PROVIDED TEXT ::
((

On Appeal from the 155th District Court Austin County, Texas Trial Court Case No. 2006V-0037
Panel consists of Justices Keyes, Higley, and Massengale.
Laura Carter Higley Justice
A jury determined that William and Linda Reaves could place a fence and gates on their property along the easement held by Sheldon and Elaine Lindsay. In two issues, the Lindsays argue the jury's determination was legally insufficient because an implied easement prohibited the construction of the fence and gates.
The Reaveses own property along F.M. Road 2502 in Austin County. The Lindsays own adjoining property and access F.M. Road 2502 through an easement along the Reaveses' property. Both properties were once owned by Everett Luhn, and the easement was created when he divided and sold the properties. In 2006, the Reaveses sought to fence and gate their property, including the easement, for the purpose of raising cattle.
The Lindsays brought suit, seeking a declaratory judgment to prevent the installation of fences and gates along the easement. The Reaveses counterclaimed, seeking a declaratory judgment establishing their right to install gates and fences. The parties filed cross-motions for summary judgment, disputing whether an express or implied easement prevented the installation of the fence and gates. The trial court ruled in favor of the Lindsays and the Reaveses appealed. On appeal, we held that a fact issue existed for both the express and implied easement theories.
We remanded the case, and the matter was brought to trial before a jury. The jury determined that the Reaveses were permitted to construct fences and gates along the easement. The Lindsays now appeal.
In two issues, the Lindsays argue the jury's determination was legally insufficient because an implied easement prohibited the construction of the fence and gates. In their first issue, they argue the trial court should have granted their motion for directed verdict. In their second issue, they argue the trial court should have granted their motion for judgment notwithstanding the verdict (JNOV). The Reavses argue that the Lindsays have waived this issue because the jury was never asked to consider whether an implied easement prevented the construction of the fence and gates.

))

Use the court opinion on the Lindsay and Reaves easement dispute to answer these questions.
1. Which three justices made up the panel?
2. Who once owned both properties?
3. What did the jury determine after the case was remanded?

DATA FOR REVIEW ::

((

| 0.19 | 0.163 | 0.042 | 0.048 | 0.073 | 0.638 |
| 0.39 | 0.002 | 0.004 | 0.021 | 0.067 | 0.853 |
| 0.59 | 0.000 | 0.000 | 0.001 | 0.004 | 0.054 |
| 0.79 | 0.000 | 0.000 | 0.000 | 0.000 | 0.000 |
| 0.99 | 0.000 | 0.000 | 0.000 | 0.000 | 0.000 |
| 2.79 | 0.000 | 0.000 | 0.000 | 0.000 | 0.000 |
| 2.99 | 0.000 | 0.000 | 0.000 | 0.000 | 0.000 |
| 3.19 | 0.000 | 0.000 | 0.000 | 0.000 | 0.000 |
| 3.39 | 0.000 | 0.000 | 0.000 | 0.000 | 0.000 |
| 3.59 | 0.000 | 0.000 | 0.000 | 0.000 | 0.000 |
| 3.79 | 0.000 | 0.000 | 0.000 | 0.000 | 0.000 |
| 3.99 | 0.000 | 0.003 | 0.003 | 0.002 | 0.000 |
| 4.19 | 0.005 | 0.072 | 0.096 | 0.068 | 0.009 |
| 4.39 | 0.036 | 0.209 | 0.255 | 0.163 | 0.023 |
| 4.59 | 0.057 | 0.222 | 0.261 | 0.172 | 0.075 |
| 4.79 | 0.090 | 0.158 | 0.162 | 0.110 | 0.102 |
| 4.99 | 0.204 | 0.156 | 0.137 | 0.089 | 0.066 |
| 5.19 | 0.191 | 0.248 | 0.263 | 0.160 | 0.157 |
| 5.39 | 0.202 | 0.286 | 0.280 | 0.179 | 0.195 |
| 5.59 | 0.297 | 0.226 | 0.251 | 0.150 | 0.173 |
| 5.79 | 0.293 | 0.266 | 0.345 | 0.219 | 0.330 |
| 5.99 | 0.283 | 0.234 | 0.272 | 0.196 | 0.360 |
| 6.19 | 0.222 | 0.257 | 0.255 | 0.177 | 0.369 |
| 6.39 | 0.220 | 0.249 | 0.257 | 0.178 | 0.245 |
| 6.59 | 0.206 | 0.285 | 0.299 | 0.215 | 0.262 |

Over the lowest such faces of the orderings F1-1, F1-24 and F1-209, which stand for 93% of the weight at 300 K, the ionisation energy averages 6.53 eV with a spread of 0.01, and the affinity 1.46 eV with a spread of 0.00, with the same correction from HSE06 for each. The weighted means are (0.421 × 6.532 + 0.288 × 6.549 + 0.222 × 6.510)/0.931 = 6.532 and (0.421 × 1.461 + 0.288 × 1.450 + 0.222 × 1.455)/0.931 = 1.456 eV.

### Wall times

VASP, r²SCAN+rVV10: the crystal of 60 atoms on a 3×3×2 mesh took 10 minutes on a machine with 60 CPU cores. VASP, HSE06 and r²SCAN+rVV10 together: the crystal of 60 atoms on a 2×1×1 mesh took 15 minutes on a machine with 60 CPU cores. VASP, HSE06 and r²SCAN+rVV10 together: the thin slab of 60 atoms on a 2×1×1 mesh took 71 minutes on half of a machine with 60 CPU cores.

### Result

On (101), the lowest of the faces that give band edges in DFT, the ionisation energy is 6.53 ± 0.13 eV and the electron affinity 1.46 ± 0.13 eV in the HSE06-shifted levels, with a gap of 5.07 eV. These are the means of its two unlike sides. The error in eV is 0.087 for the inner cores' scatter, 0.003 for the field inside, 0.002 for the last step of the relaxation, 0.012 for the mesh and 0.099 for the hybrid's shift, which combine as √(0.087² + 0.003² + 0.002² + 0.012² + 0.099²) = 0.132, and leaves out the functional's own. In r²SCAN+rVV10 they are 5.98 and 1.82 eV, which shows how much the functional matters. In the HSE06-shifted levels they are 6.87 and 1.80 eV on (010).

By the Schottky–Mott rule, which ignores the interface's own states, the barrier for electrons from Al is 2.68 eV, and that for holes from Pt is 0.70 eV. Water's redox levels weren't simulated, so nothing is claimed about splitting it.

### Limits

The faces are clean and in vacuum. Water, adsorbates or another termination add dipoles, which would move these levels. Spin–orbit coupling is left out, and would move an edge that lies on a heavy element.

))
((

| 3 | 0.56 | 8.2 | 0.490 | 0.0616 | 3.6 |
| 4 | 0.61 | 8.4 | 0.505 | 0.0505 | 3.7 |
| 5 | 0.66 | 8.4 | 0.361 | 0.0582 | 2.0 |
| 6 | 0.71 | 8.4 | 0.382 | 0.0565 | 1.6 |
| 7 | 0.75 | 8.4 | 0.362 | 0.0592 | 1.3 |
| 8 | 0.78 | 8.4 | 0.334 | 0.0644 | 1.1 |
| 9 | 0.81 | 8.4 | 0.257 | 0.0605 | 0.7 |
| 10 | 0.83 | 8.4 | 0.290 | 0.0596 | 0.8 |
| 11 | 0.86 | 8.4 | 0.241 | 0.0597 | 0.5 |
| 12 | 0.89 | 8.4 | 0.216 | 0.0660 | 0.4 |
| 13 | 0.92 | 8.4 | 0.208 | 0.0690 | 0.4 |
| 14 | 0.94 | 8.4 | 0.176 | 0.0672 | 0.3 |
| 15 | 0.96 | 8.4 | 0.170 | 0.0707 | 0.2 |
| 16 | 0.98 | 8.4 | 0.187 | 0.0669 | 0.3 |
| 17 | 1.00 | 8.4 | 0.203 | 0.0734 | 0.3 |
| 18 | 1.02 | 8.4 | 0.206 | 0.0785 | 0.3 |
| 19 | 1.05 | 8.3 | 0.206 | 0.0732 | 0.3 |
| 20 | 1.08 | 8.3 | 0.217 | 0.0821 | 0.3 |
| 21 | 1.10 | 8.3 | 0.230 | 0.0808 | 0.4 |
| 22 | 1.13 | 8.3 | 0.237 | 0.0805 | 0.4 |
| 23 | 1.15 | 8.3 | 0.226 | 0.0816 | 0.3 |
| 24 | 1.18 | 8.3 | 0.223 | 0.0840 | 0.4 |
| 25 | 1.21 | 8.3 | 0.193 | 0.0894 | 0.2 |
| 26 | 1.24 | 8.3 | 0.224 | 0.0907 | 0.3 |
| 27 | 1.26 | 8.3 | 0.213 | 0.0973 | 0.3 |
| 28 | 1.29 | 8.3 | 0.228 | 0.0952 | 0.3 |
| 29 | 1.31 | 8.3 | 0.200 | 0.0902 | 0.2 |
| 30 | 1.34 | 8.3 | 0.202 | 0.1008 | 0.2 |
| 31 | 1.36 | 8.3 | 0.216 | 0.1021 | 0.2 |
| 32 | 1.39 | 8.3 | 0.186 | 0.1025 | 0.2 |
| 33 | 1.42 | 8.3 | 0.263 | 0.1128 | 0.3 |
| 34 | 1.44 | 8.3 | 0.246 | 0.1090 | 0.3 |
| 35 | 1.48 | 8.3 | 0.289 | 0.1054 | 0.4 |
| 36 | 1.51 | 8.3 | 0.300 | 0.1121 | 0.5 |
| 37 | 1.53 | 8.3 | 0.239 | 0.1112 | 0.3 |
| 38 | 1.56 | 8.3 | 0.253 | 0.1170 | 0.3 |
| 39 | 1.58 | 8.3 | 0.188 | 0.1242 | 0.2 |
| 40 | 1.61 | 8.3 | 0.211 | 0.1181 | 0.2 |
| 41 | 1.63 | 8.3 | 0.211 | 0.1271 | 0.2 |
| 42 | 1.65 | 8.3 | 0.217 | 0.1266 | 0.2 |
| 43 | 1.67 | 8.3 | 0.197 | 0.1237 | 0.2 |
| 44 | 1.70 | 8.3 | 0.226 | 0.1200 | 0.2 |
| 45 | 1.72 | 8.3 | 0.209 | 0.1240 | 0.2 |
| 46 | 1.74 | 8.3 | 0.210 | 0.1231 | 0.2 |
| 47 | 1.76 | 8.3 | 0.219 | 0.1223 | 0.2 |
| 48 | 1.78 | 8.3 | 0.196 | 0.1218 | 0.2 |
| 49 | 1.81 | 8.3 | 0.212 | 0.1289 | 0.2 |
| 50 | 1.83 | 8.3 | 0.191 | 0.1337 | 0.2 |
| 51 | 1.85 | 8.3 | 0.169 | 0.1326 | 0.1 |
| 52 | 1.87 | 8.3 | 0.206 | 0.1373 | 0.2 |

))

YOUR SOLUTION ::
1. Justices Keyes, Higley, and Massengale.
2. Everett Luhn.
3. That the Reaveses were permitted to construct fences and gates along the easement.